Thursday, July 16, 2015

Leading planner: Politics to blame for Liberty City problems

By John Dorschner 
    
Andres Duany
    Andres Duany, an internationally respected urban planner and architect, blames politics for the lack of development in Liberty City.
     "Basically there are handlers of the government subsidies and they don't want anyone interfering. ... It's disgusting."
      He said a "huge mafia" works to control the government funds that finance considerable housing in Liberty City and don't want outside developers or urban planners like Duany interfering in their business.
       Duany said this some weeks ago when I asked him: Why has an area like Wynwood, longtime home to Puerto Ricans of modest income, surged with private development in recent years, while Liberty City, longtime home of poor African Americans, continues mired in poverty with too many vacant lots, boarded up store fronts and run-down buildings?
    Duany made the comment during an interview for a profile on him and his partner-wife, Elizabeth Plater-Zyberk, for the Biscayne Times (available HERE).
    He said it before an intense political feud erupted in the press over the $200-million redevelopment of  the 700-unit Liberty Square public housing project. The feud involves Miami Mayor Tomas Regalado, whose daughter Raquel is running for county mayor against the current county mayor, Carlos Gimenez, whose administration conceived of the elaborate remake.
    Related Group Involved

    The remake is likely to get further politicized as one of the six bidders who submitted proposals by the July 9 deadline was RUDG LLC, connected with mega-developer Related Group, led by Jorge M. Perez, a major player in local politics.
    The question of Wynwood vs. Liberty City was sparked by an observation from Joe Oglesby, former editorial page editor of The Miami Herald, when I talked to him in May, on the 35th anniversary of the McDuffie riot.
Joe Oglesby

    Oglesby observed how many areas -- including South Beach, the Design District, Coconut Grove and others -- have been transformed in the intervening decades while in many ways Liberty City is “worse today than it was before the riots in 1980.”
    Before, the area had “a fair number of middle class,” people who moved out after the riots, Oglesby said. “And the businesses are not there. There’s some economic activity – government offices, FPL’s office – but Northside Shopping Center is worse today than it was then. It’s almost a flea market. Major retailers are gone.”
    Duany is a supporter of Hope VI projects -- a New Urbanism concept started in 1992 intended to revitalize the worst public housing projects by transforming them into mixed-income spaces in which the poor would live among the middle class. More than 200 projects were completed, at an expense of more than $5 billion.

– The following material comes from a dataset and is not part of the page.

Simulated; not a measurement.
{"formula": "Ta2Si2O8(SO4)", "space_group": "Cc", "property": "electric field gradients and quadrupole couplings", "method": {"name": "r²SCAN", "program": "dft", "known_error": "In our tests on 74 crystals, 83 quadrupole couplings of various elements lay typically 10% from the measured ones, and within 25% four times in five, though small ones can be far off."}, "notes": ["The gradients are for atoms at rest. Vzz is the tensor's principal value of largest size. A coupling is the size of eQVzz/h, for the isotope's tabulated quadrupole moment Q (Stone, IAEA, INDC(NDS)-0833, 2021). A site's number counts its element's sites in the structure's order.", "Spin–orbit coupling is left out, which can move the gradients at and beside Ta. In our tests it moved some heavy elements' by next to nothing, and Bi's in Bi₂Se₃ by over half.", "The remaining notes are on the crystal's structure and ground state.", "In a wide-gap oxide of Ti, V, Nb, Ta, Mo or W, the gap in r²SCAN is typically 0 to 15% below the measured edge of absorption, by our tests.", "With spin–orbit coupling a gap in r²SCAN is usually too narrow, so it needn't be nearer the real one than the gap without."], "structure": {"cell": {"a": 15.295, "b": 8.789, "c": 9.108, "beta": 125.2}, "sites": [["Ta", "4a", 0, 0.2338, 0], ["Ta", "4a", 0.2235, 0.2521, 0.661], ["Si", "4a", 0.1112, 0.0331, 0.8299], ["Si", "4a", 0.2488, 0.3907, 0.3332], ["S", "4a", 0.4671, 0.1056, 0.8317], ["O", "4a", 0.0338, 0.1404, 0.8558], ["O", "4a", 0.0303, 0.0684, 0.1513], ["O", "4a", 0.0641, 0.3307, 0.4928], ["O", "4a", 0.137, 0.326, 0.1612], ["O", "4a", 0.1807, 0.0779, 0.4996], ["O", "4a", 0.183, 0.139, 0.795], ["O", "4a", 0.2527, 0.3625, 0.5123], ["O", "4a", 0.2539, 0.4286, 0.8042], ["O", "4a", 0.3489, 0.3037, 0.3547], ["O", "4a", 0.3766, 0.1807, 0.8228], ["O", "4a", 0.4591, 0.0581, 0.3514], ["O", "4a", 0.4605, 0.1338, 0.6683]], "relaxed_in": "r²SCAN", "starting_structure": "a calculated one from the Materials Project"}, "values": {"sites": {"Ta1": {"Vzz_1e21_V_per_m2": -43.0, "asymmetry": 0.33, "isotope": "181Ta", "quadrupole_coupling_size_MHz": 3295, "highest_NQR_line_MHz": 699}, "Ta2": {"Vzz_1e21_V_per_m2": 57.8, "asymmetry": 0.08, "isotope": "181Ta", "quadrupole_coupling_size_MHz": 4431, "highest_NQR_line_MHz": 949}, "Si1": {"Vzz_1e21_V_per_m2": -1.75, "asymmetry": 0.4}, "Si2": {"Vzz_1e21_V_per_m2": 0.7, "asymmetry": 0.44}, "S": {"Vzz_1e21_V_per_m2": -1.89, "asymmetry": 0.46, "isotope": "33S", "quadrupole_coupling_size_MHz": 3.17, "highest_NQR_line_MHz": 1.64}, "O1": {"Vzz_1e21_V_per_m2": 6.03, "asymmetry": 0.22, "Vzz_axis": "towards a neighbouring Si", "isotope": "17O", "quadrupole_coupling_size_MHz": 3.73, "highest_NQR_line_MHz": 1.11}, "O2": {"Vzz_1e21_V_per_m2": 5.84, "asymmetry": 0.21, "Vzz_axis": "towards a neighbouring Si", "isotope": "17O", "quadrupole_coupling_size_MHz": 3.62, "highest_NQR_line_MHz": 1.08}, "O3": {"Vzz_1e21_V_per_m2": 15.2, "asymmetry": 0.04, "Vzz_axis": "towards a neighbouring S", "isotope": "17O", "quadrupole_coupling_size_MHz": 9.42, "highest_NQR_line_MHz": 2.83}, "O4": {"Vzz_1e21_V_per_m2": 5.86, "asymmetry": 0.05, "Vzz_axis": "towards a neighbouring Si", "isotope": "17O", "quadrupole_coupling_size_MHz": 3.63, "highest_NQR_line_MHz": 1.09}, "O5": {"Vzz_1e21_V_per_m2": 5.86, "asymmetry": 0.58, "Vzz_axis": "towards a neighbouring Si", "isotope": "17O", "quadrupole_coupling_size_MHz": 3.62, "highest_NQR_line_MHz": 1.03}, "O6": {"Vzz_1e21_V_per_m2": 5.53, "asymmetry": 0.56, "Vzz_axis": "towards a neighbouring Si", "isotope": "17O", "quadrupole_coupling_size_MHz": 3.42, "highest_NQR_line_MHz": 0.973}, "O7": {"Vzz_1e21_V_per_m2": 5.22, "asymmetry": 0.61, "Vzz_axis": "towards a neighbouring Si", "isotope": "17O", "quadrupole_coupling_size_MHz": 3.23, "highest_NQR_line_MHz": 0.912}, "O8": {"Vzz_1e21_V_per_m2": 5.21, "asymmetry": 0.57, "Vzz_axis": "towards a neighbouring Si", "isotope": "17O", "quadrupole_coupling_size_MHz": 3.23, "highest_NQR_line_MHz": 0.917}, "O9": {"Vzz_1e21_V_per_m2": 5.8, "asymmetry": 0.16, "Vzz_axis": "towards a neighbouring Si", "isotope": "17O", "quadrupole_coupling_size_MHz": 3.59, "highest_NQR_line_MHz": 1.07}, "O10": {"Vzz_1e21_V_per_m2": 15.0, "asymmetry": 0.11, "Vzz_axis": "towards a neighbouring S", "isotope": "17O", "quadrupole_coupling_size_MHz": 9.28, "highest_NQR_line_MHz": 2.78}, "O11": {"Vzz_1e21_V_per_m2": 14.7, "asymmetry": 0.05, "Vzz_axis": "towards a neighbouring S", "isotope": "17O", "quadrupole_coupling_size_MHz": 9.1, "highest_NQR_line_MHz": 2.73}, "O12": {"Vzz_1e21_V_per_m2": 14.6, "asymmetry": 0.04, "Vzz_axis": "towards a neighbouring S", "isotope": "17O", "quadrupole_coupling_size_MHz": 9.01, "highest_NQR_line_MHz": 2.7}}}, "ground_state": {"method": "r²SCAN", "program": "dft", "energy_above_hull_meV_per_atom": 0, "magnetic_order": "none"}, "notes_on_the_results": {"notes": ["By Löwdin's projections, O10's p orbital along the axis of Vzz holds 1.44 electrons, and the two across it 1.78 each on average; O11's p orbital along the axis of Vzz holds 1.45 electrons, and the two across it 1.78 each on average; O3's p orbital along the axis of Vzz holds 1.44 electrons, and the two across it 1.79 each on average. These counts move charge from anions to cations, so they compare only between sites with like neighbours, and to about 0.03 electron. In our tests such counts followed large changes of a gradient, but not always those of about 10%."]}, "run_times": {"this_property": ["r²SCAN single point with electric field gradients (34 atoms, 72 k-points): 22 s on 16 vCPUs (AMD EPYC).", "r²SCAN single point (34 atoms, 72 k-points): 23 s on 16 vCPUs (AMD EPYC).", "Together these used 12 vCPU-minutes."]}}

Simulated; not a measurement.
{"formula": "CaCuSb", "space_group": "P6_3/mmc", "property": "Seebeck coefficient against doping and temperature", "of": {"carriers": "electrons"}, "method": {"name": "Boltzmann equation at a constant relaxation time, on HSE06's bands with spin–orbit coupling, as our own script fitted them to its levels and r²SCAN's", "program": "The DFT code and BoltzTraP2 26.3.1", "known_error": "In our tests on five undoped semimetals at 300 K, it had the wrong sign in two, and missed the measured coefficients by 8 to 79 μV/K, while it gave another, Fe₂VAl, a false gap of about 1 eV. In later tests with the DFT code on ScAs and WSi₂, whose bands overlap by over 1 eV, it had the right signs, and missed their small coefficients by up to 7 μV/K. Our only test on a doped crystal whose bands overlap by over 0.1 eV in r²SCAN was Cu₃SbSe₄, which is really a semiconductor, and there it missed measured coefficients by up to 370 μV/K."}, "notes": ["BoltzTraP2 interpolated the bands from 283 k-points that symmetry leaves distinct, and misses further points near the edges by about 3 meV.", "Each mass is that of one parabolic band with as many electrons and the same conductivity or Seebeck coefficient. Those are of the electrons alone, and count the undoped crystal's own among them.", "The values without an axis are for grains of all orientations side by side.", "While one sign of carrier conducts, the coefficient depends on how the relaxation time changes with energy, and not on its length. The second set of values has scattering in proportion to the density of states, which in doped crystals missed measurements by more, nearly always falling short, and sometimes had the wrong sign.", "Doping only moves the Fermi level in the static crystal's bands, which is crude at 10²¹ per cm³. Phonon drag and polarons are left out, and whether the crystal can be so doped or so heated isn't calculated."], "caution": "Some of these results are doubtful; see the notes after them.", "structure": {"cell": {"a": 4.432, "c": 8.241}, "sites": [["Ca", "2a", 0, 0, 0], ["Cu", "2c", "1/3", "2/3", 0.25], ["Sb", "2d", "1/3", "2/3", 0.75]], "relaxed_in": "r²SCAN", "starting_structure": "a measured one from the Crystallography Open Database"}, "values": {"net_doping_per_cm3": [1e+18, 1e+19, 1e+20, 1e+21], "seebeck_coefficient_microvolt_per_K": {"300 K": [-72, -371, -224, -81], "600 K": [-5, -98, -289, -141], "900 K": [-6, -37, -235, -179]}, "seebeck_coefficient_with_scattering_by_density_of_states_microvolt_per_K": {"300 K": [208, 182, -129, -46], "600 K": [108, 129, 141, -76], "900 K": [79, 86, 128, -28]}, "seebeck_coefficient_by_axis_microvolt_per_K": {"a": {"300 K": [-45, -360, -220, -77], "600 K": [17, -68, -277, -133], "900 K": [19, -8, -208, -170]}, "c": {"300 K": [-251, -417, -241, -92], "600 K": [-150, -258, -327, -164], "900 K": [-152, -194, -329, -203]}}, "conductivity_over_relaxation_time_1e18_per_ohm_m_s": {"300 K": [0.29, 0.72, 6.5, 54], "600 K": [2.2, 2.1, 5.9, 50], "900 K": [5.1, 5.0, 6.9, 46]}, "conductivity_over_relaxation_time_by_axis_1e18_per_ohm_m_s": {"a": {"300 K": [0.38, 0.88, 7.7, 61], "600 K": [2.8, 2.6, 6.8, 55], "900 K": [6.6, 6.4, 8.0, 50]}, "c": {"300 K": [0.12, 0.42, 4.1, 38], "600 K": [0.86, 0.98, 4.1, 40], "900 K": [2.2, 2.3, 4.8, 40]}}, "undoped_seebeck_coefficient_microvolt_per_K": {"300 K": 44, "600 K": 5, "900 K": -2}, "undoped_seebeck_coefficient_with_scattering_by_density_of_states_microvolt_per_K": {"300 K": 184, "600 K": 106, "900 K": 78}, "undoped_seebeck_coefficient_by_axis_microvolt_per_K": {"a": {"300 K": 63, "600 K": 26, "900 K": 22}, "c": {"300 K": -108, "600 K": -135, "900 K": -148}}, "undoped_conductivity_over_relaxation_time_1e18_per_ohm_m_s": {"300 K": 0.32, "600 K": 2.2, "900 K": 5.1}, "undoped_conductivity_over_relaxation_time_by_axis_1e18_per_ohm_m_s": {"a": {"300 K": 0.43, "600 K": 2.9, "900 K": 6.6}, "c": {"300 K": 0.11, "600 K": 0.85, "900 K": 2.2}}, "undoped_carriers_of_each_sign_per_cm3": {"300 K": 1.1e+18, "600 K": 9.1e+18, "900 K": 2.5e+19}, "fermi_level_above_the_conduction_band_bottom_eV": {"300 K": [-0.1, -0.05, 0.01, 0.13], "600 K": [-0.18, -0.15, -0.05, 0.11], "900 K": [-0.24, -0.23, -0.13, 0.07]}, "conductivity_mass_in_electron_masses": {"300 K": [0.41, 0.42, 0.43, 0.52], "600 K": [0.5, 0.5, 0.5, 0.56], "900 K": [0.56, 0.56, 0.57, 0.61]}, "seebeck_mass_in_electron_masses": {"300 K": [2.5, 2.5, 2.6, 2.8], "600 K": [2.7, 2.7, 2.7, 2.8], "900 K": [2.7, 2.7, 2.7, 2.7]}, "highest_power_factor_over_relaxation_time_1e10_W_per_m_K2_s": {"300 K": 40, "600 K": 100, "900 K": 150}, "doping_at_that_power_factor_per_cm3": {"300 K": 4e+20, "600 K": 9e+20, "900 K": 1e+21}, "seebeck_coefficient_at_that_power_factor_microvolt_per_K": {"300 K": -136, "600 K": -149, "900 K": -179}, "gap_of_these_bands_eV": 0.11}, "ground_state": {"method": "r²SCAN", "program": "dft", "energy_above_hull_meV_per_atom": 0, "magnetic_order": "none"}, "notes_on_the_results": {"notes": ["The bands are r²SCAN's, corrected by a fit to HSE06's own levels at 47 k-points. Near the edges the fit misses a point that is left out of it by about 5 meV, on average.", "The bands have a gap of 0.11 eV, against an overlap of 0.15 eV in r²SCAN with spin–orbit coupling. A narrow gap or an overlap can change much with the method, and these results with it. HSE06 was made self-consistent on a thin k-mesh, which can widen a narrow gap by about 0.05 eV.", "Within 0.3 eV of their bottom, the conduction bands have minima at M (3 valleys), at a point near k = (0.5, 0, 0.38) (6 valleys, 0.02 eV higher) and at a point near k = (0.5, 0, 0.27) (6 valleys, 0.10 eV higher). Here k is in the reciprocal axes of the conventional cell. Valleys with a barrier of under 15 meV between them count as one.", "If the real crystal has a gap, even HSE06 may leave it too narrow or closed, since the structure was relaxed without one, which can move the bonds that set it.", "The undoped crystal's own electrons and holes change the coefficient by 10 μV/K or more up to 10¹⁹ per cm³ at 300 K, up to 10²⁰ at 600 K and up to 10²⁰ at 900 K, and the second set's often at heavier doping and lower temperature too. Those values hang on the gap, and on giving electrons and holes the same relaxation time.", "The undoped values hang on the gap, and the coefficient above all on the assumption that electrons and holes have the same relaxation time. At 900 K the two sets disagree even in its sign, so the bands alone don't settle it.", "The highest power factor is sought among the dopings of 10¹⁷ to 10²¹ per cm³ that give the coefficient the carriers' own sign, and leave the Fermi level within 0.5 eV of the gap. At 900 K it is still rising at one of those limits.", "The remaining notes are on the crystal's structure and ground state.", "The ground state's bands, in r²SCAN, touch or overlap only slightly, and that functional can close a real gap.", "Spin–orbit coupling takes the ground state's density of states at the Fermi level from 0.02 to 0.06 per eV per atom."]}, "run_times": {"this_property": ["r²SCAN+SOC single point with band energies, 7 runs (6 atoms, 500 k-points): from 12 s (bands at 8 k-points) to 33 s (bands at 139 k-points) on 16 vCPUs (AMD EPYC), summing to 2.5 min.", "Gaussian-process model of a hybrid's correction to the bands, 3 runs: 1 to 2 s each on 4 vCPUs (Intel Xeon), summing to 5 s.", "HSE06+SOC single point with band energies, 2 runs (6 atoms, 32 k-points, light settings): 58 s (bands at 17 k-points) and 62 s (bands at 22 k-points) on 16 vCPUs (AMD EPYC).", "BoltzTraP2, band interpolation and Boltzmann transport (6 atoms, 6 bands, 283 irreducible k-points): 25 s on 4 vCPUs (Intel Xeon).", "BoltzTraP2, band interpolation and search for valleys (6 atoms, 6 bands, 283 irreducible k-points): 20 s on 4 vCPUs (Intel Xeon).", "Together these used 75 vCPU-minutes."]}}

    Attacked by Left and Right
    "Hope VI was attacked from the right because it was considered too good for the poor. It was attacked by the left wing because it deconcentrated poverty, and there was a net loss of units," by having less clustering in small apartments, so instead of 1000 units, there were 600."
    Duany maintains that in many places, many of the old public housing units were empty because they were in such poor shape, but what happened in Miami was a mess of a different kind -- the redo of Scott Carver as a Hope VI project was miserably mismanaged by government officials, displacing hundreds of residents in a mire of delays lasting a dozen years -- such a disaster that The Miami Herald won a Pulitzer for it with a series called House of Lies.
    For board members of the Miami Workers Center, which advocates for the poor, Hope VI became a phrase for something that screwed the poor in the name of gentrification -- without giving them any say in how the changes were managed.
    A 2004 study of Hope VI by the Urban Institute, a lberal Washington think tank, found "some notable accomplishments" of reviving distressed public housing and served as "an incubator for innovations"  such as project financing by public-private partnerships.
    Conflict with city governments

    "Some projects have helped turn around conditions in the surrounding neighborhoods and have contributed to the revitalization of whole inner-city communities. However, HOPE VI implementation has also encountered significant challenges. Some HOPE VI projects have been stalled by ineffective implementation on the part of the housing authority or conflict with city government. In others, developments were simply rehabilitated or rebuilt in the same distressed communities, with little thought to innovative design, effective services, or neighborhood revitalization.
    "Most seriously, there is substantial evidence that the original residents of HOPE VI projects have not always benefited from redevelopment, even in some sites that were otherwise successful. This can be partly attributed to a lack of meaningful resident participation in planning and insufficient attention to relocation strategies and services."
    The new Liberty Square project is not formally a Hope VI project, but it is using many of its New Urbanism ideas -- middle class paying market rates for some units, mixed-use zoning that could include shops, perhaps even a super market.
    Michael Liu, a former Washington housing official who took over county housing last year, has been working assiduously to keep residents informed, including showing Liberty Square resident leaders similar projects, such as one in Tampa.